The prospect of the Biden administration transferring ATACMS tactical ballistic missiles to the Ukrainian military serves as another potential game-changer. Hudson Institute experts have previously articulated how ATACMS could improve Kyiv’s chances of military success, equipping the Ukrainian Armed Forces with the critical ability to strike deep within occupied territories. In any operation to liberate the Crimean Peninsula, ATACMS could tip the scales toward Ukraine. 

3. Will Wagner Train Belarus’s Armed Forces?

Belarusian strongman Alexander Lukashenko confirmed the presence in his country of Wagner chief Yevgeny Prigozhin. More interesting, Lukashenko hinted that Prigozhin could take part in training the Belarusian Armed Forces.

While the details of the deal that ended the headline-making but short-lived Wagner mutiny remain undisclosed, it seems—at least for now—that Prigozhin will retain control of his pre-war Wagner operations. Wagner’s economic center of gravity has long been in Africa, especially with its transactions in the Sahel region. Training the Belarusian Armed Forces, therefore, would be new turf for the Russian private military company. 
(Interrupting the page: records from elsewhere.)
O 9.417 5.017 5.404
O 3.061 7.776 5.573
O 6.203 2.262 5.677
La 4.697 4.352 6.777
Tc 8.192 2.324 6.899
La 1.407 1.837 7.628
La 8.889 9.842 7.747
La 5.716 1.105 7.917
La 8.419 4.481 7.862
La 3.423 8.678 8.127
Tc 4.855 5.158 9.088
Tc 9.039 1.7 9.196
Tc 3.268 3.101 9.399
La 6.495 7.079 9.563
La 1.478 5.55 9.951
Tc 3.632 0.76 10.222
Tc 0.728 2.196 10.176
Tc 5.608 9.782 10.496
Tc 7.889 0.136 10.581
La 0.802 9.51 10.556
Tc 3.672 8.063 10.655
La 5.969 2.588 11.197
La 9.301 4.206 11.821
Tc 9.745 1.092 11.997
La 4.218 5.791 11.99
La 2.394 2.76 12.494
Tc 3.348 10.346 12.478
La 8.428 7.954 12.595
Tc 5.225 8.93 12.876
Tc 0.894 5.144 13.625
Tc 0.337 10.24 13.583
La 7.392 0.613 13.838
La 2.039 7.846 13.83
Tc 7.273 5.345 13.933
Tc 5.082 3.834 13.986
Tc 5.477 6.968 14.339
Tc 4.84 1.491 14.403
Tc 2.24 0.716 14.699
Tc 2.992 5.09 14.858
Tc 9.456 5.874 14.87
La 10.33 2.743 14.982
Tc 9.592 8.702 15.214
La 4.398 9.779 15.99
La 7.524 7.993 16.345
La 6.687 4.546 16.442
Tc 4.224 6.705 16.429
La 3.332 2.913 16.572
La 0.63 6.03 16.81
La 0.686 9.954 16.808
La 4.247 6.865 18.802
O 6.96 0.023 19.156
O 9.123 1.532 19.422
O 6.448 6.308 19.535
O 1.454 1.769 19.578
Si 6.061 9.265 19.921
O 4.137 2.342 20
Si 7.645 1.169 20.069
O 6.746 2.533 20.116
O 1.177 5.638 20.132
Si 10.445 1.893 20.268
Si 2.706 1.961 20.655
O 10.267 3.429 20.814
Si 5.386 2.961 20.888
O 5.209 4.56 20.926
Si 6.245 5.853 21.035
O 7.31 8.681 21.041
Si 1.033 4.338 21.22
O 5.467 10.146 21.313
O 2.937 7.029 21.38
O 0.064 0.847 21.466
O 2.268 3.322 21.462
Si 1.373 6.65 21.46
O 2.919 0.666 21.572
O 7.81 0.672 21.627
O 7.573 5.319 21.811
O 0.55 7.974 21.831
O 5.389 6.943 21.981
Si 6.899 9.87 22.084
O 5.309 2.459 22.442
O 1.004 5.396 22.471
Si 3.968 7.365 22.618
Si 10.47 0.498 23.026
O 8.972 7.106 23.048
O 3.615 8.912 23
Si 2.934 10.396 22.991
Si 8.232 5.709 23.233
Si 10.119 8.19 23.177
O 9.506 9.695 23.225
O 7.685 2.708 23.403
O 1.383 10.351 23.449
O 6.766 9.649 23.701
O 10.113 1.874 23.809
Si 6.141 2.602 23.822
O 9.251 4.567 23.834
O 3.611 6.397 23.87
O 3.6 0.805 24.156
O 7.001 6.022 24.227
Si 9.017 3.001 24.251
O 0.479 7.88 24.517
O 6.085 1.383 24.848
O 5.707 3.848 24.75
Si 6.411 10.337 25.134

The Belarusian military lacks real combat experience. Thus, elite Belarusian combat formations such as the 38th Air Assault Brigade, the 103rd Airborne Brigade, and the 5th SpetsnazBrigade could no doubt benefit from Wagner’s warfighting experience in Ukraine. These units, however, are closely linked to their counterparts in the Armed Forces of the Russian Federation. 

Wagner’s Belarus exile remains cloaked in secrecy. Only when the shadows lift will we be able to assess its ramifications for Russia, Ukraine, and the conflict at large.